Exercise directions
What is needed is an exact copy of the lines from the one containing "MnCoSn2O6 in R3" through the last line of the entries below, both included.

Information given
=====
Formula	Symmetry	Case	Theory	Result
C4Ge3Si3	Imm2	-	HSE	density of states N(E) averaged over approximately EF ± 0.2 eV 0.083 states/eV per atom
Ti2Ge	I4/mcm	-	rev-vdW-DF2	density of states N(E) averaged over approximately EF ± 0.2 eV 0.545 states/eV per atom
AgAu3	I4/mmm	-	WC	density of states N(E) averaged over approximately EF ± 0.2 eV 0.267 states/eV per atom; average vF 12.60 10⁵ m/s
NbPt3	Pm-3m	-0.5% biaxial strain in the (001) plane	r²SCAN	density of states N(E) averaged over approximately EF ± 0.2 eV 1.275 states/eV per atom; average vF 2.548 10⁵ m/s; strain energy Es 0.747 meV/atom; mean in-plane stress σ∥ (positive = tensile) -1.609 GPa
Ti3Al5	Cmmm	-	GGA-PBEsol	density of states N(E) averaged over approximately EF ± 0.2 eV 0.677 states/eV per atom
CoPt8	I4/mmm	+1.5% biaxial strain in the (001) plane	TM	density of states N(E) averaged over approximately EF ± 0.2 eV 1.146 states/eV per atom; spin polarization P close to the Fermi level -15.90 %; maximum local spin moment 2.184 μ_B
CuSr2Zn	R3m	-	GGA-PBEsol	density of states N(E) averaged over approximately EF ± 0.2 eV 0.664 states/eV per atom; average vF 4.971 10⁵ m/s; shear modulus (VRH average) 9.50 GPa; E_VRH 25.02 GPa; stiffness matrix element C11 48.39 GPa; stiffness matrix element C12 23.91 GPa
AsHf	P4/nmm	-	HSE	density of states N(E) averaged over approximately EF ± 0.2 eV 0.406 states/eV per atom; average vF 7.217 10⁵ m/s
AuCu5	P-62m	-	HSE	density of states N(E) averaged over approximately EF ± 0.2 eV 0.248 states/eV per atom
MnPb	P213	-	DFT-LDA	density of states N(E) averaged over approximately EF ± 0.2 eV 0.763 states/eV per atom; spin polarization P close to the Fermi level -48.87 %; maximum local spin moment 4.161 μ_B
RhIrNi2Al4	Pmm2	-	AM05	density of states N(E) averaged over approximately EF ± 0.2 eV 0.400 states/eV per atom
C11b Cr2Al	I4/mmm	-0.8% biaxial strain in the (110) plane	GGA-PBEsol	density of states N(E) averaged over approximately EF ± 0.2 eV 0.849 states/eV per atom; average vF 2.730 10⁵ m/s; strain energy Es 1.984 meV/atom; mean in-plane stress σ∥ (positive = tensile) -3.295 GPa
AgAuInMg	F-43m	-	SCAN	density of states N(E) averaged over approximately EF ± 0.2 eV 0.214 states/eV per atom; average vF 13.78 10⁵ m/s
GeLa2SnZn2	P-6m2	-	WC	density of states N(E) averaged over approximately EF ± 0.2 eV 0.789 states/eV per atom
Y4BiP2Se	P2/m	-	BEEF-vdW	density of states N(E) averaged over approximately EF ± 0.2 eV 0.300 states/eV per atom
AlNiP	P63/mmc	-	r²SCAN	density of states N(E) averaged over approximately EF ± 0.2 eV 0.422 states/eV per atom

Crystal	Space group	Functional	V/N [Å3/atom]
YTeI	P4/nmm	PBEsol	30.4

DFT results

crystal & symmetry & system & theory & remark & ΔE_sub [eV] \\
\hline
triclinic Bi1 Sb5 Se3 Te6 & P1, No. 1 & Si_Sb (site 5 of 5), 1 out of 10 & PET-OMAD-S (machine-learned potential) & doubtful: it includes the strain energy of another functional's geometry & 0.62 \\
rhombohedral ordered In0.5Al0.5N & R3m, No. 160 & Zn_In, 1 out of 7 & PBEsol & - & 0.81 \\
monoclinic C3 Ge2 Si1 & Cm, No. 8 & Sb_Ge (3-fold site), 1 out of 12 & LDA & doubtful: it includes the strain energy of another functional's geometry & 2.02 \\
rutile GeO2 & - & P_O, 1 out of 16 & PBEsol & - & 6.90 \\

Calculated properties

HSE06 run on PdSr₂Ba₆(111) surface [Fm3̄m, cubic], film thickness 14.4 Å finished: computed band gap E_g = 0.00 eV
r2SCAN run on Zn₄BeS₅ [R3m, rhombohedral], Ga on the Zn site (site 1 of 4), 1/12 substitution finished: length of lattice vector a = 3.745 Å, lattice constant c = 46.52 Å, mean dopant–neighbour distance over the 4 closest atoms = 2.453 Å, ΔV_atom/V_atom = 1.475 %
PBEsol run on KTcO3 [P21/m], (001) surface, 13.0 Å film finished: specific surface energy = 0.13 J/m2
r2SCAN run on orthorhombic MnBiO₃(001) surface, film thickness 5.4 Å finished: mean nearest-neighbour (NN) spacing = 1.956 Å, slab thickness between the outermost nuclei = 4.070 Å, shortest interatomic contact = 1.823 Å
rev-vdW-DF2 run on Ba5Bi2O2 [P4/mmm], Se substituting for Bi (12-fold site), 1 in 8 (remark: doubtful: the moment doesn't fit the electron count, so bands are partly filled on this k-mesh) finished: net μ_spin per cell = 0.750 μB, maximum spin magnetic moment on a single atom = 0.015 μB
HSE06 run on Be₂LiNaAs₂ [P3̄m1, trigonal] finished: length of lattice vector a = 3.783 Å, lattice constant c = 8.224 Å, volumetric mass density = 3.222 g/cm3, mean nearest-neighbour (NN) spacing = 2.450 Å, shortest interatomic contact = 2.186 Å
PBEsol run on Hf2TiSiC4 [P3m1] finished: computed band gap E_g = 0.74 eV
PBEsol run on Ga₂S₃ [I4₁md, tetragonal] finished: mean atomic volume = 24.3 Å³ per atom; vs expt.: Ga2S3 (Cc): volume = 21.34 Å³/atom (294 K, diffraction)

DFT results

Al3GaIn2N6 [P31m] by r2SCAN meta-GGA -> calculated minimum direct band gap 1.867 eV
AlInN6Sc4 [C2] by DFT (PBEsol) -> calculated minimum direct band gap 1.685 eV
BLiO4Pb [I-4], on the lattice of LiBGeO4 by HSEsol -> calculated minimum direct band gap 3.541 eV
MgO3Zn2 [Imm2], -2.4% uniaxial strain along [001] by HSE06@PBE -> calculated minimum direct band gap 3.300 eV; vs experimental value: MgO3Zn2 (alloy, P63mc): band gap = 3.99 eV (film, optical transmission)
InSbTe3, two-dimensional structure by r2SCAN meta-GGA -> calculated minimum direct band gap 1.160 eV
Cu2InO4Sc [P-3m1], -3% biaxial strain in the (0001) plane by HSE06 hybrid DFT -> calculated minimum direct band gap 3.196 eV
Ge2N4Si [Pm], +2% uniaxial strain along [010], other dimensions held by DFT-LDA -> calculated minimum direct band gap 3.018 eV
Al3PAsSb [Cm] by DFT-LDA -> calculated minimum direct band gap 0.817 eV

HfSnSe3 in P21/m | r2SCAN+rVV10 | CB effective mass m_n* within the layers: 0.55 m₀ | electron density-of-states effective mass: 1.8 m₀ | N_C (300 K): 5.9e+19 cm⁻³ | ΔE to next CB: 0.28 eV | hole effective mass: 0.45 m₀ | in-plane hole effective mass: 0.39 m₀
C₂H₃CuN₄S in P2₁/c | r2SCAN+rVV10 | CB effective mass m_n* within the layers: 4.9 m₀ | electron density-of-states effective mass: 6.2 m₀ | N_C (300 K): 3.9e+20 cm⁻³ | ΔE to next CB: 0.00 eV | hole effective mass: 2.4 m₀ | in-plane hole effective mass: 2.2 m₀
CdMn2Br6 in C2/m | r2SCAN+U+rVV10 | CB effective mass m_n* within the layers: 0.40 m₀ | electron density-of-states effective mass: 0.41 m₀ | N_C (300 K): 6.5e+18 cm⁻³ | energy distance to the next-lowest conduction band with the same spin orientation: 0.25 eV | hole effective mass: 1.9 m₀ | in-plane hole effective mass: 1.3 m₀
CoSb2Se4 in C2/m | r2SCAN+rVV10 | CB effective mass m_n* within the layers: 13 m₀ | electron density-of-states effective mass: 6.9 m₀ | N_C (300 K): 4.5e+20 cm⁻³ | energy distance to the next-lowest conduction band with the same spin orientation: 0.13 eV | hole effective mass: 0.62 m₀ | in-plane hole effective mass: 0.44 m₀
Calculated properties

Hg₅S₃Te₂ in I-4m2 | Stillinger-Weber (force field) | bulk modulus 54 GPa
HfNbGe₂Si₂ in C2 | MACE-MPA-0 (machine-learned potential) | volume 16 Å³/atom
HfTiO₄ in P4/nbm, -2.4% (001) biaxial strain | HSE06 | computed smallest direct gap 4.648 eV
wurtzite CdS in P6₃mc, at 2 GPa | HSE06@PBE | computed band gap 2.1 eV; vs experiment: CdS (P63mc) at ambient pressure: band gap 2.42 eV
PtGe in F-43m | PBEsol | density 10.39 g/cm³ | mean distance to the nearest neighbour 2.404 Å | lattice constant a 5.552 Å | mean distance from the Pt site to its 4 nearest neighbours 2.404 Å
Mg₂Br₃F, 2D form | rev-vdW-DF2 | mean electron mass 0.51 m_e
Ba3MgSn4O12 in Pmm2 | PBE | mean electron mass 0.29 m_e
MnCoSn2O6 in R3 | PBEsol (remark: not the ground state) | net moment 0.8 μB/atom
WSeTe, 2D form, in-plane strain: +2.4%, biaxial | HSE06@PBE (remark: doubtful) | electron affinity 4.0 eV
Na₂IrO₃ in C2/m, under uniaxial strain of +0.75% in the [100] direction | SevenNet-l3i5 (machine-learned potential) | volume 12 Å³/atom
In2GaAs3 in Imm2 | PBE | volume 28 Å³/atom
WMoSe3Te, sheet, +0.75% uniaxial strain along a shortest lattice vector | Stillinger-Weber (force field) | energy relative to the unstrained cell 0.600 meV/atom | uniaxial stress, positive in tension 0.784 N/m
=====
Solved problem
MnCoSn2O6 in R3 | PBEsol (remark: not the ground state) | net moment 0.8 μB/atom
WSeTe, 2D form, in-plane strain: +2.4%, biaxial | HSE06@PBE (remark: doubtful) | electron affinity 4.0 eV
Na₂IrO₃ in C2/m, under uniaxial strain of +0.75% in the [100] direction | SevenNet-l3i5 (machine-learned potential) | volume 12 Å³/atom
In2GaAs3 in Imm2 | PBE | volume 28 Å³/atom
WMoSe3Te, sheet, +0.75% uniaxial strain along a shortest lattice vector | Stillinger-Weber (force field) | energy relative to the unstrained cell 0.600 meV/atom | uniaxial stress, positive in tension 0.784 N/m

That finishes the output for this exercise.